In this thesis, we examine the inertial and electromagnetic properties of matter induced from a five-dimensional Kaluza-Klein-type extension of General Relativity (referred to as "Induced Matter" theory). The research presented here consists of six exact solutions of the 5D vacuum field equations, representing three different physical configurations, which are analyzed for their inertial and electromagnetic properties (using, for the first time from within the Induced Matter formalism, a charged, imperfect fluid model).

The first two solutions represent spherically-symmetric charge distributions, describing what, in the appropriate limit, would be charged 'particles'. The next two solutions represent axially-symmetric 'magnetized' distributions, describing 'wires' carrying currents with axially-symmetric magnetic fields.
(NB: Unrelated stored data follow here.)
Sr2Pt2Cd (Immm), r2SCAN structure, axes a < b < c by r2SCAN + Boltzmann transport with a constant mean free path (remark: this method missed its lab check; a component's sign depends on the scattering that is assumed) → ordinary Hall coefficient R0 at 295 K in a weak field parallel to a (negative for electron-like carriers) -0.293 ×10⁻¹⁰ m³/C, weak-field ordinary Hall coefficient at 295 K with the magnetic field along the b axis -1.55 ×10⁻¹⁰ m³/C, ordinary Hall resistivity per unit field ρH/B at 295 K for weak B along c (negative for electron-like conduction) -0.844 ×10⁻¹⁰ m³/C, 295 K ordinary Hall coeff. (low field, avg. over directions, − for electrons, + for holes) -0.896 ×10⁻¹⁰ m³/C
NaAlSi (P4/nmm, tetragonal), cell and coordinates from the r²SCAN meta-GGA by r2SCAN + Boltzmann transport with a constant mean free path (remark: this method missed its lab check; a component's sign depends on the scattering that is assumed; so anisotropic that a polycrystal's value can lie far from the mean) → ordinary Hall coefficient R0 at 295 K in a weak field parallel to a (negative for electron-like carriers) 227 ×10⁻¹⁰ m³/C, ordinary Hall resistivity per unit field ρH/B at 295 K for weak B along c (negative for electron-like conduction) 1.15 ×10⁻¹⁰ m³/C, 295 K ordinary Hall coeff. (low field, avg. over directions, − for electrons, + for holes) 152 ×10⁻¹⁰ m³/C
TaIrSi (Pnma), r2SCAN structure, axes b < a < c by HSE06 + Boltzmann transport with a constant mean free path (remark: the same calculation in r2SCAN missed its lab check; a component's sign depends on the scattering that is assumed) → ordinary Hall coefficient R0 at 295 K in a weak field parallel to a (negative for electron-like carriers) -2.91 ×10⁻¹⁰ m³/C, weak-field ordinary Hall coefficient at 295 K with the magnetic field along the b axis 4.97 ×10⁻¹⁰ m³/C, ordinary Hall resistivity per unit field ρH/B at 295 K for weak B along c (negative for electron-like conduction) -13.2 ×10⁻¹⁰ m³/C, 295 K ordinary Hall coeff. (low field, avg. over directions, − for electrons, + for holes) -3.70 ×10⁻¹⁰ m³/C
LaMg4Cu (P-62m, hexagonal), cell and coordinates from the r²SCAN meta-GGA by PBEsol + Boltzmann transport with a constant mean free path (remark: the same calculation in r2SCAN missed its lab check; so anisotropic that a polycrystal's value can lie far from the mean) → ordinary Hall coefficient R0 at 295 K in a weak field parallel to a (negative for electron-like carriers) 1.10 ×10⁻¹⁰ m³/C, ordinary Hall resistivity per unit field ρH/B at 295 K for weak B along c (negative for electron-like conduction) 8.86 ×10⁻¹⁰ m³/C, 295 K ordinary Hall coeff. (low field, avg. over directions, − for electrons, + for holes) 3.69 ×10⁻¹⁰ m³/C
B33 ZrPd, after r2SCAN structural relaxation, unit cell with a < c < b by r2SCAN + Boltzmann transport with a constant relaxation time (remark: this method missed its lab check on Hall coefficients for a constant mean free path; the lattice has imaginary phonons at 295 K in one or more functionals) → ordinary Hall coefficient R0 at 295 K in a weak field parallel to a (negative for electron-like carriers) -6.37 ×10⁻¹⁰ m³/C, weak-field ordinary Hall coefficient at 295 K with the magnetic field along the b axis 0.133 ×10⁻¹⁰ m³/C, ordinary Hall resistivity per unit field ρH/B at 295 K for weak B along c (negative for electron-like conduction) -4.10 ×10⁻¹⁰ m³/C, 295 K ordinary Hall coeff. (low field, avg. over directions, − for electrons, + for holes) -3.45 ×10⁻¹⁰ m³/C
Mg5Ga2 (Ibam), r2SCAN structure, axes c < a < b by r2SCAN + spin-orbit coupling + Boltzmann transport with a constant relaxation time (remark: the same calculation in r2SCAN missed its lab check on Hall coefficients for a constant mean free path; the mean Hall coefficient's sign depends on the scattering that is assumed) → ordinary Hall coefficient R0 at 295 K in a weak field parallel to a (negative for electron-like carriers) -1.16 ×10⁻¹⁰ m³/C, weak-field ordinary Hall coefficient at 295 K with the magnetic field along the b axis -2.31 ×10⁻¹⁰ m³/C, ordinary Hall resistivity per unit field ρH/B at 295 K for weak B along c (negative for electron-like conduction) 0.823 ×10⁻¹⁰ m³/C, 295 K ordinary Hall coeff. (low field, avg. over directions, − for electrons, + for holes) -0.884 ×10⁻¹⁰ m³/C
K3Au5Pb (Imma, orthorhombic), after r2SCAN structural relaxation, unit cell with a < c < b by r2SCAN + spin-orbit coupling + Boltzmann transport with a constant mean free path (remark: the same calculation in r2SCAN missed its lab check; a component's sign depends on the scattering that is assumed; so anisotropic that a polycrystal's value can lie far from the mean) → ordinary Hall coefficient R0 at 295 K in a weak field parallel to a (negative for electron-like carriers) -55.6 ×10⁻¹⁰ m³/C, weak-field ordinary Hall coefficient at 295 K with the magnetic field along the b axis -8.50 ×10⁻¹⁰ m³/C, ordinary Hall resistivity per unit field ρH/B at 295 K for weak B along c (negative for electron-like conduction) -51.7 ×10⁻¹⁰ m³/C, 295 K ordinary Hall coeff. (low field, avg. over directions, − for electrons, + for holes) -38.6 ×10⁻¹⁰ m³/C
Pd2Al (Pnma, orthorhombic), structure optimized with r2SCAN, axes chosen so that c > a > b by r2SCAN + Boltzmann transport with a constant mean free path (remark: this method missed its lab check; the mean Hall coefficient's sign depends on the scattering that is assumed; the bands' parts of the mean Hall coefficient nearly cancel, so unequal scattering could change even its sign) → ordinary Hall coefficient R0 at 295 K in a weak field parallel to a (negative for electron-like carriers) 0.812 ×10⁻¹⁰ m³/C, weak-field ordinary Hall coefficient at 295 K with the magnetic field along the b axis -1.70 ×10⁻¹⁰ m³/C, ordinary Hall resistivity per unit field ρH/B at 295 K for weak B along c (negative for electron-like conduction) 0.012 ×10⁻¹⁰ m³/C, 295 K ordinary Hall coeff. (low field, avg. over directions, − for electrons, + for holes) -0.290 ×10⁻¹⁰ m³/C
SrAg5 (P6/mmm, hexagonal), cell and coordinates from the r²SCAN meta-GGA by LAK + Boltzmann transport with a constant relaxation time (remark: the same calculation in r2SCAN missed its lab check on Hall coefficients for a constant mean free path) → ordinary Hall coefficient R0 at 295 K in a weak field parallel to a (negative for electron-like carriers) -0.479 ×10⁻¹⁰ m³/C, ordinary Hall resistivity per unit field ρH/B at 295 K for weak B along c (negative for electron-like conduction) -1.94 ×10⁻¹⁰ m³/C, 295 K ordinary Hall coeff. (low field, avg. over directions, − for electrons, + for holes) -0.965 ×10⁻¹⁰ m³/C
MoSi2-type Hf2Cu (I4/mmm), r2SCAN structure by HSE06 + Boltzmann transport with a constant mean free path (remark: the same calculation in r2SCAN missed its lab check; a component's sign depends on the scattering that is assumed) → ordinary Hall coefficient R0 at 295 K in a weak field parallel to a (negative for electron-like carriers) 3.20 ×10⁻¹⁰ m³/C, ordinary Hall resistivity per unit field ρH/B at 295 K for weak B along c (negative for electron-like conduction) 0.929 ×10⁻¹⁰ m³/C, 295 K ordinary Hall coeff. (low field, avg. over directions, − for electrons, + for holes) 2.44 ×10⁻¹⁰ m³/C
CaAu2 (Imma, orthorhombic), crystal structure from r²SCAN, cell edges a, b, c in order of increasing length by LAK + Boltzmann transport with a constant mean free path (remark: the same calculation in r2SCAN missed its lab check) → ordinary Hall coefficient R0 at 295 K in a weak field parallel to a (negative for electron-like carriers) -4.55 ×10⁻¹⁰ m³/C, weak-field ordinary Hall coefficient at 295 K with the magnetic field along the b axis -2.23 ×10⁻¹⁰ m³/C, ordinary Hall resistivity per unit field ρH/B at 295 K for weak B along c (negative for electron-like conduction) -3.66 ×10⁻¹⁰ m³/C, 295 K ordinary Hall coeff. (low field, avg. over directions, − for electrons, + for holes) -3.48 ×10⁻¹⁰ m³/C
Rh3In2S2 (R-3m), r2SCAN structure by HSE06 + Boltzmann transport with a constant mean free path (remark: the same calculation in r2SCAN missed its lab check) → ordinary Hall coefficient R0 at 295 K in a weak field parallel to a (negative for electron-like carriers) 4.56 ×10⁻¹⁰ m³/C, ordinary Hall resistivity per unit field ρH/B at 295 K for weak B along c (negative for electron-like conduction) 7.02 ×10⁻¹⁰ m³/C, 295 K ordinary Hall coeff. (low field, avg. over directions, − for electrons, + for holes) 5.38 ×10⁻¹⁰ m³/C
LaRh2B2C (I4/mmm), r2SCAN structure by HSE06 + Boltzmann transport with a constant mean free path (remark: the same calculation in r2SCAN missed its lab check) → ordinary Hall coefficient R0 at 295 K in a weak field parallel to a (negative for electron-like carriers) 1.48 ×10⁻¹⁰ m³/C, ordinary Hall resistivity per unit field ρH/B at 295 K for weak B along c (negative for electron-like conduction) 2.65 ×10⁻¹⁰ m³/C, 295 K ordinary Hall coeff. (low field, avg. over directions, − for electrons, + for holes) 1.87 ×10⁻¹⁰ m³/C
PtPb (P63/mmc), r2SCAN structure by PBEsol + Boltzmann transport with a constant relaxation time (remark: the same calculation in r2SCAN missed its lab check on Hall coefficients for a constant mean free path; the mean Hall coefficient's sign depends on the scattering that is assumed) → ordinary Hall coefficient R0 at 295 K in a weak field parallel to a (negative for electron-like carriers) 0.199 ×10⁻¹⁰ m³/C, ordinary Hall resistivity per unit field ρH/B at 295 K for weak B along c (negative for electron-like conduction) 0.020 ×10⁻¹⁰ m³/C, 295 K ordinary Hall coeff. (low field, avg. over directions, − for electrons, + for holes) 0.139 ×10⁻¹⁰ m³/C
LiPd2Tl (I4/mmm, tetragonal) by r2SCAN + Boltzmann transport with electron-phonon scattering (remark: this method missed its lab check on Hall coefficients for a constant mean free path; so anisotropic that a polycrystal's value can lie far from the mean) → ordinary Hall coefficient R0 at 295 K in a weak field parallel to a (negative for electron-like carriers) -0.901 ×10⁻¹⁰ m³/C, ordinary Hall resistivity per unit field ρH/B at 295 K for weak B along c (negative for electron-like conduction) 0.971 ×10⁻¹⁰ m³/C, 295 K ordinary Hall coeff. (low field, avg. over directions, − for electrons, + for holes) -0.277 ×10⁻¹⁰ m³/C, 295 K Hall mobility calculated from directional means (phonon scattering only) 5.3 cm²/Vs
KCu4As2 (R-3m, rhombohedral), cell and coordinates from the r²SCAN meta-GGA by r2SCAN + spin-orbit coupling + Boltzmann transport with a constant relaxation time (remark: the same calculation in r2SCAN missed its lab check on Hall coefficients for a constant mean free path; the mean Hall coefficient's sign depends on the scattering that is assumed; so anisotropic that a polycrystal's value can lie far from the mean; numerically unsure, as it hardly conducts in one direction) → ordinary Hall coefficient R0 at 295 K in a weak field parallel to a (negative for electron-like carriers) -2.56 ×10⁻¹⁰ m³/C, ordinary Hall resistivity per unit field ρH/B at 295 K for weak B along c (negative for electron-like conduction) 3.96 ×10⁻¹⁰ m³/C, 295 K ordinary Hall coeff. (low field, avg. over directions, − for electrons, + for holes) -0.385 ×10⁻¹⁰ m³/C
Cu3Sn (P6_3/mmc, hexagonal), cell and coordinates from the r²SCAN meta-GGA by r2SCAN + spin-orbit coupling + Boltzmann transport with a constant relaxation time (remark: the same calculation in r2SCAN missed its lab check on Hall coefficients for a constant mean free path) → ordinary Hall coefficient R0 at 295 K in a weak field parallel to a (negative for electron-like carriers) 1.09 ×10⁻¹⁰ m³/C, ordinary Hall resistivity per unit field ρH/B at 295 K for weak B along c (negative for electron-like conduction) 0.784 ×10⁻¹⁰ m³/C, 295 K ordinary Hall coeff. (low field, avg. over directions, − for electrons, + for holes) 0.990 ×10⁻¹⁰ m³/C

The final two solutions are conformally flat solutions (5D conformally flat and 4D conformally flat in a 5D manifold) representing cosmological distributions. (Specifically, their 4D interpretations are that of de Sitter space.)

We also correct a previous error made in the analysis of the Liu-Wesson class of 5D charged solutions, recently published in ref. [2]. Specifically, that class of solutions was thought to represent charged radiation, whereas it actually represents 'nonradiative' fluid. The inertial (and electromagnetic) properties of the Liu-Wesson class are calculated here for the first time.